Here's the photo he took of the bear passing between our strip of river rock and the neighbour's wood pile (covered with plastic camouflage material):
For a side view of a black bear, here's a photo my husband took in July 2005, while taking a walk through the neighbourhood. In broad daylight, a bear passed the front door of a house a few blocks away:
Duluth, although it is not a tiny city (about 80,000 people), is situated on the shore of a huge lake surrounded by mostly unpopulated land. There are small towns scattered about, but mostly there is forested or boggy land. I think that's why so much wildlife can be seen right in town. Rabbits, for instance -- though rabbits live anywhere. Rabbits are so plentiful I haven't bothered to take photos of them. Some years they are like lawn ornaments. But we've been seeing foxes lately, too, which may explain the recent drop in rabbit sightings. And deer. Have I mentioned we have have lots of deer? There is a bow hunt in the city limits every year to try to control the number.
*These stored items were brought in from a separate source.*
Formula  Space group  Case  Functional  Remark  Result
m-HfO2  -  S_O center, O site in a shell of 3 Hf, mean radius 2.08 Å, charge states +8 and +7 with net moments of 0 μB and 1 μB respectively  hybrid DFT (HSE06)  it has rearranged away from the named sites; the same atoms are lower as another defect; one charge is never the lowest (negative U); an unsure charge correction  transition level above valence band (+8/+7) 1.34 eV; transition level below conduction band (+8/+7) 4.38 eV
InGaZnO4 (amorphous, quench rate = 270 K/ps)  -  O atom (bonded to 1 In, 1 Ga and 2 Zn; 3.85 Å from the defect) at an O vacancy holding one H (charge +1; as H on metal; the missing O was bonded to 1 In, 1 Ga and 2 Zn; nearest metals Ga at 1.9 Å, In at 2.2 Å, Zn at 2.3 Å, Zn at 2.5 Å and Zn at 3.6 Å)  LAK on r²SCAN geometries  such values missed their lab check; a learned potential made the glass; includes a lasting rearrangement of the glass  quadrupole coupling C_Q of ¹⁷O -2.37 MHz
amorphous multicomponent oxide with In, Ga and Zn cations in a mole ratio of 3:1:2  -  O atom (bonded to 3 In at 1.99 to 2.19 Å), melt-quench model no. 4, without defects  DFT (r2SCAN)  such values missed their lab check; a learned potential made the glass  quadrupole coupling C_Q of ¹⁷O -5.13 MHz; field-gradient asymmetry η 0.88
Cl substitutional at the S site of freestanding single-layer 2H-WS2  -  -  rev-vdW-DF2  such values missed their lab check  transition level above valence band (+1/0) 1.22 eV; transition level below conduction band (+1/0) 0.64 eV; transition level relative to the vacuum level (+1/0) -4.71 eV; transition level above valence band (0/-1) 1.89 eV; transition level below conduction band (0/-1) -0.03 eV; transition level relative to the vacuum level (0/-1) -4.04 eV
SrPt2As2  P4/nmm  r2SCAN structure  hybrid DFT (HSE06)  -  ballistic conductance per area (across the (001) plane) 0.223 ×10¹⁵ S/m²; ballistic conductance per area (across the (100) plane) 0.553 ×10¹⁵ S/m²; ballistic conductance per area (across the (110) plane) 0.553 ×10¹⁵ S/m²; ballistic conductance per area (across the (101) plane) 0.520 ×10¹⁵ S/m²; ballistic conductance per area (across the (111) plane) 0.538 ×10¹⁵ S/m²
amorphous Al2O3 surface bearing 7.2 OH groups per nm²  -  reaction [C5H5N]* + Mo(CO)6 → [C5H5N]Mo(CO)5* + CO at a full inhibitor layer of pyridine (bound by pyridine → pyridine*; 0.9 per nm²), lateral cell area: 1.11 nm²  HSE06-D3(BJ)//r²SCAN+rVV10  not checked against measurements; a product has no bond to the surface, and might desorb; one patch of a glass that a learned potential made; other bonds change too; the slab has a lower form  reaction energy (from the separated reactants to the adsorbed products) 0.38 eV; reaction energy (from the separated reactants to the separated products) 0.71 eV
free-standing (-111) slab of monoclinic (P21/c) ZrO2 with 6 cation layers  -  bare, doped with 1 Ti for Zr per 44 Å² cell, dopants in the outermost cation layer  PBEsol on r²SCAN+rVV10 geometries  the same calculation in r2SCAN+rVV10 missed its lab check  segregation energy from the film's middle (negative if favorable) -0.180 eV per Ti
gas-phase dissociative ionization e⁻ + Mg(NH2)(OiPr) → Mg(OiPr) + NH2⁺ + 2 e⁻  -  -  CCSD(T)//ωB97X-D3(BJ)  not checked against measurements  thermochemical threshold energy at 0 K 14.70 eV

DFT results

With r2SCAN, we obtain for Fe2Ge4Y3 in C2/m a germanium 4p occupation number per atom of 3.1 and a mean energy of the filled germanium 4p states measured from the Fermi level of -3.01 eV.
With r2SCAN, we obtain for Pb2ScInS5 in Cmc21 a lead 6s occupation number per atom of 1.9, an occupied Pb 6s band center relative to the valence band maximum of -6.88 eV, a lead 6p occupation number per atom of 1.4, a scandium 3d occupation number per atom of 1.5, an indium 5s occupation number per atom of 0.9 and an occupied In 5s band center relative to the valence band maximum of -6.57 eV.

When P-421m BaS3(101) on P42/mbc PdSe(110) is calculated with r²SCAN+rVV10, the interface dipole is -0.816 eV.
We ran r²SCAN+rVV10 on Pbcn W2C(010) on R-3c AlF3(01-12) and found that its shortest nearest-neighbor distance across the interface is 2.19 Å and its interface dipole is -1.44 eV.
We ran r²SCAN+rVV10 with HSE06 band edges on Fm-3m NaCl(100) on P-43m Cu3VSe4(100) and found that its barrier height for holes going from NaCl to Cu3VSe4 is -2.94 eV and its barrier height for electrons going from Cu3VSe4 to NaCl is 2.05 eV.
We ran r2SCAN on the (150) facet of La1 Mn1 Si2 (Cmcm, orthorhombic) and found that its E_surf is 1.0 J m-2.
We ran r²SCAN+rVV10 with HSE06 band edges on ε-GaSe (0001) with a hexagonal ZnS (0001)A [4H polytype] overlayer and found that its barrier height for holes going from ZnS to GaSe is -1.44 eV and its barrier height for electrons going from GaSe to ZnS is 0.222 eV.
When Dy3 Fe1 Ge3 (C2/m, monoclinic) is calculated with r²SCAN+rVV10 (remark: 4f moments left out), the largest site-resolved magnetic moment is 2.55 μB, the magnetic polarization J is 0.00 T, the absolute spin polarisation at the Fermi level is 0.00 % and the energetic preference for ferromagnetism over the lowest-lying alternative ordering is -88 meV per magnetic atom.
When the hexagonal C (0001)/tetragonal Sr4P2O (101) interface is calculated with r²SCAN+rVV10 with HSE06 band edges (remark: this method failed a lab check: a barrier's change between two metals on one substrate), the Φ_Bn is 1.60 eV and the Φ_Bp is 0.310 eV.
When orthorhombic BaGeO3 (001) covered by fcc Pd (100), coincidence cell 2 is calculated with r²SCAN+rVV10, the shortest nearest-neighbor distance across the interface is 2.13 Å and the interface dipole is 1.82 eV.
Computed values

FeGaMn3Pt5 [P4/nmm] by DFT-r2SCAN → average volume per atom 14.5 Å3/atom
ZrSi2-type titanium digermanide by DFT-PBE → average volume per atom 16.4 Å3/atom; vs expt.: TiGe2 (Fddd): volume = 15.97 Å³/atom (diffraction)
Np2IrGa8 [P4/mmm] by DFT-r2SCAN → average volume per atom 18.6 Å3/atom
BiCs2F6Rb [Fm-3m] by DFT-PBE → average volume per atom 24.9 Å3/atom; vs expt.: volume = 22.96 Å³/atom (diffraction)
Hg3TeCl4 [R3] by DFT-PBE → average volume per atom 36.0 Å3/atom
Mn2Pt5Zn [P4/mmm] by DFT-r2SCAN → average volume per atom 14.7 Å3/atom
3R-MoTe2 [R3m] by r2SCAN+D4 → average volume per atom 26.0 Å3/atom; vs expt.: MoTe2 (P63/mmc): volume = 24.96 Å³/atom (diffraction)
Cl3CrRb [Pm-3m] by r2SCAN+U+rVV10 → average volume per atom 24.3 Å3/atom
Pr2Al5Si [Amm2] by DFT-r2SCAN → average volume per atom 20.9 Å3/atom
magnesium metaborate (MgB2O4) [P21/c] by PBE0 → average volume per atom 9.1 Å3/atom
CsF6MoPd [Imma] by DFT-r2SCAN → average volume per atom 17.9 Å3/atom
α-CsCrI3 [P63/mmc] by DFT-r2SCAN → average volume per atom 39.9 Å3/atom
CsPb4Pd3Tl [Pmmm] by DFT-r2SCAN → average volume per atom 31.4 Å3/atom
CsInBr3 [Fm-3m] by r2SCAN+rVV10 → average volume per atom 37.0 Å3/atom
γ-indium(II) selenide by r2SCAN+rVV10 → average volume per atom 29.4 Å3/atom
Cu4MnTe4 [I-42m] by DFT-r2SCAN → average volume per atom 23.4 Å3/atom
In2S6Zn3 [P3m1] by r2SCAN+rVV10 → average volume per atom 21.1 Å3/atom; vs expt.: volume = 22.29 Å³/atom (diffraction)
B-divanadium pentoxide by DFT-r2SCAN → average volume per atom 10.9 Å3/atom; vs expt.: V2O5 (Pmmn): volume = 12.91 Å³/atom (diffraction)
MgCrO4 [I-4] by r2SCAN+U → average volume per atom 22.9 Å3/atom; vs expt.: MgCrO4 (Cmcm): volume = 11.78 Å³/atom (diffraction)
B5GdO9 [P1] by DFT-r2SCAN → average volume per atom 8.2 Å3/atom
rock salt neptunium(II) oxide by DFT-r2SCAN → average volume per atom 14.7 Å3/atom
BaBr3Li [Pnma] by HSEsol → average volume per atom 28.2 Å3/atom
Cr2FeKO8 [C2/m] by r2SCAN+U → average volume per atom 15.1 Å3/atom
silver orthothioantimonite (Ag3SbS3) [R3] by DFT-r2SCAN → average volume per atom 27.7 Å3/atom; vs expt.: Ag3SbS3 (R3c): volume = 21.91 Å³/atom (diffraction)
CaHf2O6Sr [R3] by DFT-r2SCAN → average volume per atom 14.1 Å3/atom
Cs2NaBi3 [P63/mmc] by DFT-PBE → average volume per atom 41.9 Å3/atom
Be2IrRh [Fm-3m] by DFT-r2SCAN → average volume per atom 10.7 Å3/atom
CoF6LiRb2 [R-3m] by r2SCAN+U → average volume per atom 14.1 Å3/atom
chalcopyrite BCuS2 by DFT-PBE → average volume per atom 14.3 Å3/atom
U5N4S [R-3m] by DFT-r2SCAN → average volume per atom 15.9 Å3/atom
FeTa2 [I4/mcm] by DFT-r2SCAN → average volume per atom 15.7 Å3/atom
C4ThU [P4/mmm] by DFT-r2SCAN → average volume per atom 14.5 Å3/atom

Simulation summary

Crystal	Symmetry	Case	Method	Remark	Cell spin magnetic moment [μB]	Largest local spin magnetic moment μ_spin [μB]
monoclinic NaAgV2O4F4	P2/c	silver-site zinc, 1 of 4 replaced	PBEsol	-	1	0.250
trigonal W3VS4Se4	P3m1	neutral selenium vacancy (site 3 of 4), 36-atom host supercell	HSE12	-	3.121	1.196
rhombohedral CaLa2SnO6	R-3	tin-site tantalum, 1 of 4 replaced	LDA	-	0.999	0.416
tetragonal SrCuSF	P4/nmm	fluorine-site selenium, 1 of 8 replaced	PBEsol	doubtful	0.489	0.056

Simulation summary

## InGa2Sb2As in Cm
r2SCAN results
volume: 29 Å³ per atom

## PtNiSi2 in P4mm
r2SCAN results
volume: 13 Å³ per atom

## Si5C3 in Pm
r2SCAN results
volume: 13 Å³ per atom

## Ti in Im-3m
r2SCAN results
volume: 17 Å³ per atom
measured: volume 17.68 Å³/atom (298 K, diffraction)

## defect chalcopyrite CdIn2Se4 in I-4
r2SCAN results
volume: 29 Å³ per atom

## lanthanum niobate (LaNbO4) in P-4m2
PBE results
volume: 13 Å³ per atom
measured: LaNbO4 (C2/c): volume 13.95 Å³/atom (diffraction)

## ScTaSbP in P-6m2, +1.2% strain applied along the [1-100] axis
PET-OMat-S (machine-learned potential) results
volume: 20 Å³ per atom

## Pt4Zn3Ga3 in P2/m, +2.4% biaxial strain in the (001) plane
PBE results
volume: 17 Å³ per atom

## AuCuSn8 in C222, -0.5% strain applied along the [010] axis
SevenNet-0 (machine-learned potential) results
volume: 25 Å³ per atom

## BaMo2As2 in I4/mmm
optB88-vdW results
volume: 23 Å³ per atom

## ordered Hf0.25Zr0.75S2 in P-43m
PBEsol results
volume: 20 Å³ per atom

## Mo3Ru4NiB2 in P4/mbm
PBE results
volume: 13 Å³ per atom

Computed values

trigonal AsNO [P3_2], in the unit cell of PNO by RS-DDH → calculated lowest direct bandgap 5.285 eV
tetragonal CuIn2Nb [P4/mmm] by HSE06 → mean atomic volume 18.0 Å³ per atom
cubic Ir4MgY [F-43m] by PET-MAD-S 1.6 (machine-learned potential) → bulk elastic modulus 200 GPa
hexagonal BCNa [P-6m2] by r²SCAN → heat of formation -0.16 eV atom⁻¹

SnHf2SiO8 (#65) | DFT-LDA | electron effective mass: 0.41 m_e
B4PAsSb2 (#25) | HLE17 | electron effective mass: 0.38 m_e
BaCa2SrTaNbO9 (#156) | r2SCAN meta-GGA | electron effective mass: 0.80 m_e
Na2YScS4 (#164) | LDA (VWN) | electron effective mass: 0.68 m_e
Cs2KRhCl6 (Fm-3m) | TASK | electron effective mass: 1.50 m_e
CaPdO3 (P6322) | SG4 (remark: doubtful) | electron effective mass: 2.16 m_e
ScZn2SbS5O (#1) | DFT (PBEsol) | electron effective mass: 0.90 m_e
AlNbO4 (#109) | DFT (PBEsol) | electron effective mass: 1.61 m_e
CsBaCO3F (#187) | vdW-DF2 | electron effective mass: 0.54 m_e
KNa2BP2 (#139) | DFT (PBEsol) (remark: doubtful) | electron effective mass: 0.50 m_e
InGa3Al2Sb6 (#25) | DFT-LDA (remark: doubtful: the gap is so narrow that the bands may be inverted) | electron effective mass: 0.03 m_e
Sb3GaP4 (#156) | HISS+SOC | electron effective mass: 0.43 m_e
AuGaSe2 (#5) | DFT (PBEsol) | electron effective mass: 0.29 m_e
TiPb2O6 (#162) | DFT-LDA | electron effective mass: 0.25 m_e
BeCd3Se2Te2 (#5) | TM | electron effective mass: 0.12 m_e
BaSO4 (#141) | AM05 | electron effective mass: 0.54 m_e
TlNaCdSnS4 (I-4) | SCAN | electron effective mass: 0.55 m_e
BiInF6 (#148) | DFT (PBEsol) (remark: doubtful) | electron effective mass: 0.64 m_e
K7TaO6 (#146) | r2SCAN meta-GGA | electron effective mass: 0.60 m_e
CaMg2As2O8 (P-3) | r2SCAN meta-GGA | electron effective mass: 0.47 m_e
NaCaP (#129) | AK13 | electron effective mass: 1.25 m_e
Cs5H4F (R-3m) | HSE06 hybrid DFT (remark: doubtful) | electron effective mass: 0.57 m_e
Cs2RbKCl2F2 (#10) | r2SCAN meta-GGA | electron effective mass: 0.47 m_e
LiCd2AlO4 (#121) | r2SCAN+D3(BJ)-ATM | electron effective mass: 0.31 m_e
Sc2Se2Te (#71) | DFT (PBEsol) | electron effective mass: 0.41 m_e
Sn2GeSi5 (#35) | HSEsol+SOC | electron effective mass: 0.49 m_e
Cu2SiS2Se (#44) | TASK | electron effective mass: 0.35 m_e
SrCaSn2S4 (#10) | r2SCAN meta-GGA | electron effective mass: 0.29 m_e
Sr2ScSbO6 (#148) | r2SCAN+D3(BJ)-ATM | electron effective mass: 0.63 m_e
Li4TeSeS4 (#12) | r2SCAN meta-GGA | electron effective mass: 0.39 m_e
Mg4S5O3 (R3) | r2SCAN+D3(BJ)-ATM (remark: doubtful) | electron effective mass: 1.79 m_e
Ag2In2SeS3 (C2) | r2SCAN meta-GGA | electron effective mass: 0.11 m_e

Calculated properties

With r2SCAN+SOC, we obtain for the (11-20) surface of PtB (P-3m1) (4.6 Å film) (remark: doubtful: it includes the strain energy of another functional's geometry) a surface formation energy of 1.9 J m⁻².
With r²SCAN, we obtain for chalcopyrite BeGeAs2 (110) (film 7.6 angstroms in thickness) a surface formation energy of 0.9 J m⁻².
With PET-OMat-S (machine-learned potential), we obtain for rhombohedral W3Ta2 (11-20) (No. 166) (film 9.0 angstroms in thickness) a surface formation energy of 2.9 J m⁻².
With HSE06, we obtain for the (100) surface of WRh3 (Pmmn) (10.8 Å film) (remark: doubtful: it includes the strain energy of another functional's geometry) a surface formation energy of 2.7 J m⁻².
With PET-OMat-S (machine-learned potential), we obtain for tetragonal Al5Ni2TaTi2 (101) (No. 127) (film 3.6 angstroms in thickness) a surface formation energy of 1.7 J m⁻².
Calculations on triclinic ScSeS (100) (No. 2) (film 11.2 angstroms in thickness) with r2SCAN+SOC (remark: doubtful: it includes the strain energy of another functional's geometry) yield a surface formation energy of 0.7 J m⁻².
Calculations on tetragonal PdV2 (100) (No. 129) (film 7.4 angstroms in thickness) with PET-OMat-S (machine-learned potential) yield a surface formation energy of 2.3 J m⁻².
Calculations on the (001) surface of Pd3CuZn (Cmcm) (8.1 Å film) with HSE06 (remark: doubtful: it includes the strain energy of another functional's geometry) yield a surface formation energy of 1.4 J m⁻².
Calculations on monoclinic ordered RbCl0.8I0.2 (100) (No. 12) (film 6.8 angstroms in thickness) with LAK (remark: doubtful: it includes the strain energy of another functional's geometry) yield a surface formation energy of 0.4 J m⁻².
Calculations on D019 SnTi3 (10-11) (film 10.3 angstroms in thickness) with HSE06 (remark: doubtful: it includes the strain energy of another functional's geometry) yield a surface formation energy of 2.0 J m⁻².
With r2SCAN+D3(BJ)-ATM, we obtain for the (100) surface of monoclinic Lu2O3 (C2/m) (4.5 Å film) a surface formation energy of 1.6 J m⁻².
Calculations on orthorhombic Al2GaAs3 (010) (No. 31) (film 12.1 angstroms in thickness) with r²SCAN yield a surface formation energy of 0.8 J m⁻².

They are very pretty but very bold and great eaters of landscaping.
Here is a doe with a brand new fawn, taken in June. Yesterday while making dinner, I saw a doe with two spotted fawns, bigger than this one, of course, walking down the middle of the street. They seemed unconcerned by the occasional cars passing, merely moving onto adjacent lawns as they went by:
Here's a nice shot my husband took of a young deer just standing and looking at him, quite close, while he took the picture. This was taken February 2009:
Here's a great shot my husband got in August 2008 of a beautiful buck, his antlers still in velvet. My husband crept through the greenery between the houses on the next block to take the picture:
Here's another handsome buck, photographed in the alley behind the houses across the street. This was taken in the fall (November 2004), its antlers without velvet:
In the old days, four-legged predators killed deer -- lynx, bob cats and mountain lions, now seldom sighted -- and wolves. Hunting in packs, wolves could even bring down a moose, if it was young or old or weak (moose have been seen in town, but very rarely; their recent decline is being studied). Nearly brought to extinction in Minnesota, wolves have made a come-back, but they are seldom seen.
My husband took this photo of a wolf from his father's truck, spotted in the woods as they drove down a two-lane country highway, returning from a fishing trip in September 2005. How lucky they were to see a wolf -- alive, not in captivity -- and to snap of picture of it.
Not all the wildlife is big. Here's an Eastern chipmunk ("chippy-buddies", the kids call them). This one is living in the retaining wall around the patio. I took his photo when he came out to have a scratch. They are very cute, very amusing, but their burrows can undermine structures, naughty things:
And here's one of the most exotic predators we've seen in our neighbourhood. I saw him on our wall, September 2005, and dashed out with a camera to take his picture:
Ha ha! I think this cat must have had a seriously burred or matted coat to be thus sheered. "Look," we cried, "a lion-cat!" I've seen it in years since, its coat grown out, a very handsome beast.